Award watch list season is finally here in the month of July and Ohio State head coach Ryan Day is one of the first Buckeyes to make the cut as he was one of 17 coaches named to the preseason watch list for the Dodd Trophy, presented to the national coach of the year in football.
The award has been handed out on an annual basis since its inception in 1976 and only one Ohio State coach has ever been honored as Jim Tressel won the award in 2002.
The namesake of this award is Bobby Dodd, the former longtime head coach at Georgia Tech. According to the mission statement behind the award, it stresses the importance of scholarship, leadership and integrity, “three pillars of the legendary coach Bobby Dodd’s coaching philosophy”.
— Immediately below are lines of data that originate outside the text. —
Calculated properties

compound & space group & system & functional & remark & result & experiment \\
\hline
orthorhombic BiSbSe$_{3}$ & Pnma, orthorhombic & - & r²SCAN+rVV10 & - & density 6.66 g/cm³; energy above competing phases 10 meV/atom; cohesive energy 3.04 eV/atom & - \\
La$_{3}$ScO$_{6}$ & R$\bar{3}$, rhombohedral & Mn at an interstitial site & r²SCAN, against HSE06's band edges & - & defect's donor level, below the conduction-band bottom 1.35 eV; defect's acceptor level, above the valence-band top 4.80 eV; defect's deepest level, from the nearer band edge 2.25 eV & - \\
Ca$_{4}$Ta$_{2}$O$_{9}$ & P$\bar{3}$c1, trigonal & - & DFT-HSE06 & - & calculated least direct gap 6.28 eV; calculated band gap with spin-orbit coupling 6.24 eV & - \\
Zr$_{2}$Al$_{3}$C$_{4}$ & P6$_{3}$/mmc, hexagonal & - & DFT-r2SCAN & - & elongation of the equilibrium shape 1; flatness of the equilibrium shape 1.16; mean surface energy of the equilibrium shape 2.07 J/m²; formation energy of a 5 nm particle -0.398 eV per atom & - \\
Cu$_{2}$CdSiSe$_{3}$S & Pmn2$_{1}$, orthorhombic & (230) surface plane & DFT-r2SCAN & perhaps lowered by a distortion & surface energy 0.30 J/m2 & - \\
Y$_{2}$PS & R$\bar{3}$m, rhombohedral & - & DFT-r2SCAN & - & density 4.53 g/cm³; energy above competing phases -5 meV/atom; cohesive energy 5.79 eV/atom; states at Fermi level 0.31 per eV per atom & - \\
BaPbTi$_{2}$O$_{6}$ & I4mm, tetragonal & - & DFT-r2SCAN & - & shear modulus 56 GPa; Young's modulus 140 GPa & - \\
A15 V$_{3}$Pd & - & (210) surface plane & DFT-r2SCAN & - & surface energy 2.45 J/m2 & - \\
Ba$_{3}$CaSn$_{2}$O$_{6}$ & P$\bar{3}$m1, trigonal & (11$\bar{2}$2) surface plane & DFT-r2SCAN & - & surface energy 0.75 J/m2 & - \\
Zr3S4 & C2/m & - & DFT-r2SCAN & - & calculated band gap 0.00 eV & - \\
Hf$_{2}$V$_{2}$C$_{3}$ & C2/m, monoclinic & (101) surface plane & DFT-r2SCAN & - & work function 3.76 eV & - \\
La3Pt8Ga3 & Pnnm & - & r²SCAN+rVV10 & - & bulk modulus 140 GPa & - \\
Pt4Zn3Al & I4/mmm & - & DFT-r2SCAN & - & bulk modulus 200 GPa & - \\
PtIn & C2/m, monoclinic & (31$\bar{1}$) surface plane & DFT-r2SCAN & - & surface energy 1.15 J/m2 & - \\
Y$_{2}$MoO$_{5}$ & Pnma, orthorhombic & - & r²SCAN+U & - & bulk modulus 199 GPa & - \\
cadmium diarsenide & I4$_{1}$22, tetragonal & (211) surface plane & r²SCAN+rVV10 & - & surface energy 0.66 J/m2 & - \\
ScCoAl & Amm2, orthorhombic & (100) surface plane & RPBE & on the Sc side of (100), next to Al, Co and Sc & energy of N2's fragments side by side in RPBE -1.98 eV & - \\
Ca2Mn3O8 & C2/m & (31-1) surface & HSE06, as a correction to r²SCAN+U+rVV10 & about 3.4 eV less on a face of like energy & ionisation energy by HSE06 7.32 eV; electron affinity by HSE06 at the most stable face 3.96 eV & - \\
Mg$_{9}$Si$_{5}$ & P6$_{3}$/m, hexagonal & - & r²SCAN+rVV10 & - & bulk modulus 63 GPa & - \\
carbon disulfide & Cmce, orthorhombic & (113) surface plane & r²SCAN+rVV10 & - & surface energy 0.11 J/m2 & - \\
Pr3OsO7 & Cmcm & - & DFT-HSE06 & - & density 7.65 g/cm³; energy above competing phases -21 meV/atom & - \\
Ta$_{5}$GaB$_{2}$ & I4/mcm, tetragonal & (211) surface plane & the study of adsorption in HSE06+D4 (starting from r²SCAN's structures) & - & adsorption energy of OH by HSE06+D4 -2.802 eV & - \\
NaCl-type thorium mononitride & - & no spin & DFT-r2SCAN & - & density 11.83 g/cm³; cohesive energy 7.09 eV/atom; states at Fermi level 0.51 per eV per atom & ThN (Fm-3m): cohesive energy = 1426 kJ/mol, or 7.39 eV per atom (heats of formation); ThN (NaCl-type, Fm-3m): density = 11.909 g/cm³ (298 K, X-ray density) \\
lizardite-1T (Mg$_{3}$Si$_{2}$O$_{5}$(OH)$_{4}$) & - & - & r²SCAN+rVV10 & - & volume 9.8 Å³/atom & volume = 9.90 Å³/atom (diffraction) \\
bcc iron & Im$\bar{3}$m, cubic & (100) surface plane & RPBE & - & adsorption energy of whole N2 in RPBE -0.18 eV & - \\
Sr2Pt2Cd & Immm & (001) surface & DFT-r2SCAN & - & surface energy 0.72 J/m2 & - \\
Tb$_{2}$Ir$_{2}$Sn & C2/c, monoclinic & - & DFT-r2SCAN & - & formation energy -0.93 eV/atom & - \\
Zr$_{8}$N$_{5}$ & C2/m, monoclinic & (11$\bar{1}$) surface plane & DFT-r2SCAN & - & work function 3.23 eV & - \\
Au3Sb & Pmmn & (111) surface & DFT-r2SCAN & - & surface energy 0.49 J/m2 & - \\
spinel ZnSc$_{2}$O$_{4}$ & - & neutral O vacancy, O-rich & DFT-r2SCAN & - & formation energy 6.18 eV & - \\
RhSb & Pnma, orthorhombic & - & DFT-r2SCAN & - & spin polarisation of the current, negative for the minority spin 0.00 %; lowest plasma frequency of any direction 3.35 eV; highest plasma frequency of any direction 3.84 eV; resistivity times mean free path 21.2 10⁻¹⁶ Ω m²; resistivity times mean free path, along the best axis 19.0 10⁻¹⁶ Ω m²; resistivity times mean free path, along the worst axis 22.8 10⁻¹⁶ Ω m² & - \\
La3Nd2Sn4 & P21/c & (30-2) surface & r²SCAN+rVV10 & - & work function 3.18 eV & - \\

Day is joined by Tom Allen (Indiana), Paul Chryst (Wisconsin), James Franklin (Penn State) and Kirk Ferentz (Iowa) as Big Ten coaches to make the list from the Big Ten along with former Ohio State (interim) coach Luke Fickell, who is currently the head coach at in-state Cincinnati.
The 2020 award went to a fellow Big Ten coach as Pat Fitzgerald of Northwestern won the prestigious coach of the year award, the first Big Ten coach to win it since Ferentz won the award in 2015.
Coach of the Year awards have been difficult to come by for Ohio State head football coaches and Ryan Day breaking through and winning a Coach of the Year award just in the Big Ten in 2019 was large news, but even that was not a unanimous decision as conference media awarded Day while the conference coaches gave the nod to Minnesota’s PJ Fleck.
Prior to that, the last time an Ohio State coach won the conference coach of the year award dated all the way back to 1979 when Earle Bruce won the award.